Reconstructing Algebraic Functions from Mixed Data

We consider a variant of the traditional task of explicitly reconstructing algebraic functions from black box representations. In the traditional setting for such problems, one is given access to an unknown function f that is represented by a black box, or an oracle, which can be queried for the value of f at any input. Given a guarantee that this unknown function f is some nice algebraic function, say a polynomial in its input of degree bound d, the goal of the reconstruction problem is to explicitly determine the coefficients of the unknown polynomial. All work on polynomial interpolation, especially sparse ones, are or may be presented in such a setting.

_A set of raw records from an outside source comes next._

DFT results

- Sc3Ru3AsP2 (space group P-62m): DFT (r2SCAN) average Bader charge of Sc 1.61 e, average Bader charge of Ru -0.55 e, average Bader charge of As -0.48 e, average Bader charge of P -1.35 e
- Tutton salt Tl2Mg(SO4)2·6H2O: r2SCAN shifted to the HSE06 gap zero-frequency electronic refractive index 1.62, electronic dielectric constant 2.63, RI at 589 nm 1.64, long-wavelength birefringence 0.011, optical birefringence at 589 nm 0.012, Abbe number (νd) 49; vs experimental value: refractive index 1.566 (at 589 nm, least principal value), size of the birefringence 0.0244 (monoclinic Tutton's salt, single crystal, at 589 nm)
- Bi2LaCs3Se6 (space group C2/m, no. 12): r2SCAN+rVV10 hole mass 8° off the a-axis 1.0 m_0, mh* (∥ b) 1.3 m_0, hole mass 8° off the ab-plane normal 5.8 m_0
- LaPt5Si3 (space group Cmcm): DFT (r2SCAN) CIE L* 74, CIE a* 0.00, colour coordinate b* 5, C* (CIELAB color) 5
- BiNaRb2 (space group P63/mmc, no. 194): r2SCAN+rVV10 average atomic basin volume of rubidium from Bader analysis 34.6 Å³, average atomic basin volume of sodium from Bader analysis 15.1 Å³, average atomic basin volume of bismuth from Bader analysis 83.9 Å³
- PtPdLa4I2 (space group P2/m, no. 10): r2SCAN+rVV10 DOS at the Fermi level 0.88 per eV per atom
- Nb2PaNa3N6 (space group C2/m, no. 12): DFT (r2SCAN) volume 13.1 Å^3/atom
- ThKSb2Se6 (space group P21/c, no. 14): r2SCAN+rVV10 nearest-neighbour Se–Se distance 2.51 angstrom, dNN(Sb–Se) 2.63 angstrom, dNN(Th–Se) 2.97 angstrom, dNN(K–Se) 3.25 angstrom
- PtZrSi2 (space group Cmcm, no. 63): DFT (r2SCAN) DOS at the Fermi level 0.16 per eV per atom
- AlMnLa3S7 (space group P63, no. 173): r2SCAN shifted to the HSE06 gap n⊥c (λ = 589 nm) 2.59, nc(589 nm) 2.58
- C13H23BN2 (space group P21): r2SCAN+rVV10 shifted to the HSE06 gap zero-frequency electronic refractive index 1.69, electronic dielectric constant 2.86, RI at 589 nm 1.71, long-wavelength birefringence 0.108, optical birefringence at 589 nm 0.120, Abbe number (νd) 44
- In2ZnCoLa6 (space group R-3, no. 148): DFT (r2SCAN) resistivity × MFP, worst axis 41.7 ×10⁻¹⁶ Ω m²
- WFe2Ir (space group I-4m2): DFT (r2SCAN) tungsten 5d occupation number per atom 5.0, barycentre of the filled part of the W 5d band referenced to the Fermi energy -3.32 eV, iron 3d occupation number per atom 6.7, barycentre of the filled part of the Fe 3d band referenced to the Fermi energy -2.75 eV, iridium 5d occupation number per atom 7.9, barycentre of the filled part of the Ir 5d band referenced to the Fermi energy -3.72 eV
- AsS2 (space group P-1, no. 2): r2SCAN+rVV10 effective mass of electrons at an angle of 25° to the crystallographic a axis 0.48 m_0, me* (14° from [10−1]) 0.76 m_0, me* at 11° from the (010) plane normal 1.4 m_0
- Ag2IrBa8 (space group C2/m, no. 12): r2SCAN+rVV10 net spin magnetic moment including spin–orbit interaction 0.93 μB per formula unit
- In5Pd6Hf (space group Cmmm, no. 65): DFT (r2SCAN) incompressibility 134 GPa
- C36H29N3O8 (space group P1, no. 1): r2SCAN+rVV10 energy above the hull (EAH) 200 meV per atom, cohesive energy 5.25 eV per atom, calculated density 1.47 g cm⁻³
- CmHAt2 (space group P63/mmc, no. 194): r2SCAN+rVV10 enthalpy of formation -1.12 eV per atom
- Mn (space group Cmcm, no. 63): DFT (r2SCAN) elastic constant C44 55.9 GPa, elastic constant C55 19.4 GPa, elastic constant C66 18.3 GPa
- GaFeTa4 (space group P4/mcc, no. 124): DFT (r2SCAN) volume 16.4 Å^3/atom
- ULi2GeSe4 (space group P2/m, no. 10): DFT (r2SCAN) modulus of the U atomic spin moment with SO coupling 1.88 μ_B
- HfZn2Al (space group P4/mmm): DFT (r2SCAN) real permittivity ε′ at 633 nm 6.3, imaginary permittivity ε″ at 633 nm 18
- ordered LiHf0.5Ti0.5PtIn (space group P-4m2, no. 115): DFT (r2SCAN) average Bader charge of Li 0.84 e, average Bader charge of Hf 1.57 e, average Bader charge of Ti 1.37 e, average Bader charge of Pt -2.28 e, average Bader charge of In -0.03 e
- NiBi2TlO6 (space group R3, no. 146): r2SCAN+U shifted to the HSE06 gap zero-frequency electronic refractive index 2.79, electronic dielectric constant 7.79, RI at 589 nm 2.84, long-wavelength birefringence 0.119, optical birefringence at 589 nm 0.569, photon energy at which the direct absorption coefficient reaches 1 μm⁻¹ 1.18 eV
- In2Pt2Y (space group P4/nmm, no. 129): DFT (r2SCAN) imaginary part of the interband dielectric function at 0.5 eV 61, imaginary part of the interband dielectric function at 0.75 eV 54, imaginary part of the interband dielectric function at 1 eV 35, imaginary part of the interband dielectric function at 1.25 eV 30, imaginary part of the interband dielectric function at 1.5 eV 26, imaginary part of the interband dielectric function at 2 eV 12
- Sc6In2BO (space group Fm-3m): DFT (r2SCAN) imaginary part of the interband dielectric function at 0.5 eV 0.00, imaginary part of the interband dielectric function at 0.75 eV 0.90, imaginary part of the interband dielectric function at 1 eV 22, imaginary part of the interband dielectric function at 1.25 eV 25, imaginary part of the interband dielectric function at 1.5 eV 23, imaginary part of the interband dielectric function at 2 eV 17
- In2CuLa (space group I4/mmm, no. 139): DFT (r2SCAN) lanthanum 5d occupation number per atom 2.6, barycentre of the filled part of the La 5d band referenced to the Fermi energy -2.27 eV, lanthanum 4f occupation number per atom 0.1, barycentre of the filled part of the La 4f band referenced to the Fermi energy -1.60 eV, copper 3d occupation number per atom 9.7, barycentre of the filled part of the Cu 3d band referenced to the Fermi energy -3.01 eV
- Ca2Li2CsBr7 (space group I4/mmm, no. 139): r2SCAN+SOC electronic band gap at the r2SCAN+SOC level 5.26 eV
- Pd5LaCaAs2 (space group P4/mmm, no. 123): DFT (r2SCAN) elastic constant C11 152 GPa, elastic constant C12 64.2 GPa, elastic constant C13 97.0 GPa, elastic constant C33 142 GPa, elastic constant C44 43.3 GPa, elastic constant C66 29.7 GPa
- Zn2IrLa2 (space group C2/m, no. 12): DFT (r2SCAN) La 5d projected DOS at the Fermi level (states/eV per La atom) 1.04, La 4f projected DOS at the Fermi level (states/eV per La atom) 0.096, Ir 5d projected DOS at the Fermi level (states/eV per Ir atom) 0.26, Zn 3d projected DOS at the Fermi level (states/eV per Zn atom) 0.010
- Sb6O13 (space group Imm2, no. 44): r2SCAN shifted to the HSE06 gap na(589 nm) 2.00, index of refraction along b at a wavelength of 589 nm 2.08, nc(589 nm) 2.00
- Cu2Pd9Mg (space group P4/mmm, no. 123): DFT (r2SCAN) abs. cross section per particle volume (small sphere in water, 400–700 nm) 17 μm²/μm³, abs. cross section per particle volume (small sphere in water, 700–1350 nm) 3.8 μm²/μm³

The work of Kaltofen and Trager [Computing with polynomials given by black boxes for their evaluations: Greatest common divisors, factorization, separation of numerators and denominators, in Proc. 29th Ann. IEEE Symp. on Foundations of Computer Science, 1988, pp. 296--305], for instance, highlights the utility of this setting, by performing numerous manipulations on polynomials presented as black boxes. The variant considered in this paper differs from the traditional setting in that our black boxes represent several algebraic functions f1,...,fk, where at each input x, the box arbitrarily chooses a subset of f1(x),...,fk(x) to output and we do not know which subset it outputs. We show how to reconstruct the functions f1,...,fk from the black box, provided the black box outputs according to these functions "often." This allows us to group the sample points into sets, such that for each set, all outputs to points in the set are from the same algebraic function. Our methods are robust in the presence of a small fraction of arbitrary errors in the black box. Our model and techniques can be applied in the areas of computer vision, machine learning, curve fitting and polynomial approximation, self-correcting programs, and bivariate polynomial factorization.